#### [How to complete this task]
These are short questions on the pgpool mailing list message; mark your answers the same way.
(a) What value is given for num_init_children?
(b) Which scheduler does the front-end application use?
(c) When 'connection_cache = on', on which iteration does PGBench hang?

#### [Document text]
—————

[pgpool-general: 3394] v3.4.0.(3)? - memory issue and connection hangs

Pablo Sanchez pablo at blueoakdb.com
Sat Jan 3 07:10:34 JST 2015


Hi,

I'm going to apologize in advance for his lengthy email message.  I'm
hoping there's sufficient valid data presented for some assistance.

I'm on CentOS 7 with the latest updates.  I'm using the latest version
of pgpool [1]:  v3.4.0.3

We're seeing two issues.  One, a memory leak and another PG Pool seems
to hang when there's a /severe/ in-rush of connections.

At a high-level, we have the following PGPool features enabled:

    o num_init_children = 95
    o max_pool = 1
    o connection_cache = on
    o replication_mode = off
    o load_balance_mode = on

      We have one /slave/ for our /master/

    o master_slave_mode = on
    o use_watchdog = on
    o memory_cache_enabled = on

Any help would be appreciated.  If more data is required, please don't
hesitate to ask.

Thank you!

::: Memory Leak :::

The front-end application is using the Quartz scheduler[2] whch seems
to occasionally get into an infinite loop.  The memory leak is
triggered when we see upwards of 300+ UPDATE's per second which
fail[3].

While I understand there's an application issue which needs to be
resolved, IMO PGPool shouldn't die because of the issue.  :)

I'm enclosing trimmed /sar/ memory data[4] which shows how quickly we
run out of memory.

::: Memory Leak - Part 2 :::

It appears, I've yet to confirm it though, but when we have
/memory_cache_enabled = on/, we have a minor memory leak.  It seems to
take 48h+ (I've yet to let the server run out of memory) before we
exhause all the RAM (nearly 4G) on the server.

:: Hang on in-rush :::

We've been using PGBench to stress test the environment.  One test in
particular is how our environment handles a sudden burst of
connections.

Using the -C option, PGBench has the ability to create a connection
per query.  When 'connection_cache = off', PGPool can handle any
number of iterations of the PGBench call per minute[5] - sh code:

    while [ 1 ] ; do
       [5]
       sleep 1m
    done

When 'connection_cache = on', on the third iteration PGBench hangs.

The benchmark can be set up following these steps[6].

While monitoring network connections[7], I had to employ the following
kernel tunes[8] to get 'connection_cache = off' to work but it didn't
help with 'connection_cache = on'

We'd like to use the connection pooling feature.

—————

#### [Provided material]
Q: What does DFT-r2SCAN give for ZnIn3Ga3Ge2 (P-62m)?
A: The 4p-projected electron count per Ge site in the occupied bands is 2.7 and the band center ε_4p − E_F of occupied Ge states is -3.44 eV.

Q: What does DFT-r2SCAN give for SmLuS3 (Cmcm)?
A: The 5d-projected electron count per Sm site in the occupied bands is 1.8, the 5d-projected electron count per Lu site in the occupied bands is 1.9, the 4f-projected electron count per Lu site in the occupied bands is 14, the Lu 4f-band center vs. VBM (occupied states) is -4.15 eV, the 3p-projected electron count per S site in the occupied bands is 4.7 and the S 3p-band center vs. VBM (occupied states) is -2.40 eV.

Task: estimate the DFT-r2SCAN result for SrAu6Ge3 (R3).
Answer: 5d-projected electron count per Au site in the occupied bands 9.7, band center ε_5d − E_F of occupied Au states -4.84 eV, 4s-projected electron count per Ge site in the occupied bands 1.7, band center ε_4s − E_F of occupied Ge states -8.66 eV, 4p-projected electron count per Ge site in the occupied bands 3.0 and band center ε_4p − E_F of occupied Ge states -3.69 eV

Task: estimate the r²SCAN+rVV10 result for CuInSn2Se5 (Cmc2_1).
Answer: 3d-projected electron count per Cu site in the occupied bands 9.6, band center ε_3d − E_F of occupied Cu states -2.26 eV, 5s-projected electron count per In site in the occupied bands 1.1, band center ε_5s − E_F of occupied In states -5.80 eV, 5p-projected electron count per In site in the occupied bands 1.6 and 5s-projected electron count per Sn site in the occupied bands 1.7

According to PBE, FeRhC (Pnma) has a largest spin moment on one atom of 1.190 μB.
Experiment gives unstrained ReO3 (cubic, Pm-3m) a density of 7.424 g/cm³ (293 K, X-ray density). At the PBEsol level, cubic rhenium trioxide (+1% biaxial strain in the (110) plane) shows a density of 7.187 g/cm³, a mean distance to the nearest neighbour of 1.890 Å, a shortest distance from O to its first shell of neighbours of 1.886 Å, a longest distance from O to its first shell of neighbours of 1.903 Å and a strain normal to the (110) plane of -0.813 %.
At the PBE level, Hf2SnSrO6 (P4/mmm, #123) shows a calculated smallest direct gap of 2.985 eV.
Measurements on unstrained ZnS (phase not stated) find a band gap of 3.54 eV (300 K, direct). According to PBE, ZnS (P3m1) (-2.4% biaxial strain in the (0001) plane) has a calculated band gap of 2.1 eV.
According to MS2, NiCoGeSi (Pm, #6) (remark: doubtful: it includes the strain energy of another functional's geometry) has an energy of formation of -0.4 eV/atom.
In experiments on CdSe (P63mc) at ambient pressure, the volume is 28.05 Å³/atom (diffraction). At the LDA level, wurtzite cadmium selenide (P6_3mc, #186) (at 2 GPa) shows a volume of 27 Å³/atom.
According to AM05, Zr5SrBa4O15 (Cmmm, #65) has a calculated smallest direct gap of 3.261 eV.
According to vdW-DF-cx, PtWSe2Te2 (Pm) has a volume of 24 Å³/atom.
According to PBE, Ti2RuBiO6 (R3, #146) has a volume of 12 Å³/atom.
As measured, unstrained Pb2Pd (I4/mcm) has a volume of 22.95 Å³/atom (diffraction). According to PET-OMat-S (machine-learned potential), Pb2Pd (I4/mcm, #140) (-1.5% uniaxial strain along [001]) has a volume of 24 Å³/atom.
At the optB88-vdW level, Sn3HfS7Se (Pm, #6) shows a volume of 24 Å³/atom.
According to RPBE, NbSiC2 (P-4m2, #115) has an energy of formation of 0.2 eV/atom.
At the r2SCAN level, LiZr (P4/nmm, #129) shows a density of 3.746 g/cm³, a mean distance to the nearest neighbour of 2.994 Å, a lattice constant a of 3.137 Å, a lattice constant c of 8.843 Å and a mean distance from the Li site to its 14 nearest neighbours of 3.292 Å.
At the PBE+U level, InFeTlO3 (Pnma, #62) shows a net moment of 0.0 μB/atom.
At the SevenNet-l3i5+D3(BJ) (machine-learned potential) level, Al3ScO6 (R3, #146) shows an energy of formation of -3.2 eV/atom.
At the rev-vdW-DF2 level, ZnSiN2 (P-6m2) shows a volume of 12 Å³/atom.
Measurements on unstrained PdCo (Fm-3m) find a saturation moment per atom of 1.16 μB (extrapolated to 0 K and infinite field, magnetic induction). At the LDA level, PdCo (P-6m2, #187) (+2.4% uniaxial strain along [11-20], other dimensions held) shows a net moment of 1.1 μB/atom.
At the PBE level, AlGa4In3As8 (Pm, #6) (+1% biaxial strain in the (001) plane) shows an energy relative to the unstrained cell of 1.679 meV/atom and a mean in-plane stress, positive in tension of 1.109 GPa.
According to PBEsol, VPdPtSi (Pmc2_1, #26) has a density of 11.22 g/cm³, a mean distance to the nearest neighbour of 2.525 Å, a lattice constant a of 4.409 Å, a lattice constant b of 5.390 Å, a lattice constant c of 4.738 Å and a mean distance from the V site to its 8 nearest neighbours of 2.643 Å.
Experiment gives Nb2O5 (orthorhombic, Pbam) a band gap of 3.5 eV. According to TPSS, Nb2O5 (Pbam) has a calculated smallest direct gap of 2.707 eV.
According to revPBE, Al2CuNi2Ir (P-4m2, #115) has an energy of formation of -0.1 eV/atom.
At the PBEsol level, Ga2NAs (P3m1) shows a density of states within about 0.2 eV of the Fermi level of 0.143 states/eV per atom.
At the PBE+rVV10L level, AlZnFeCr (P4mm, #99) shows an energy of formation of 0.0 eV/atom.
According to HSE06, Cd2HgSTe2 (Imm2) (+1.6% uniaxial strain along [001], other dimensions held) has a calculated smallest direct gap of 0.591 eV.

—————

#### [Exercise response]
(a) 95
(b) The Quartz scheduler
(c) The third iteration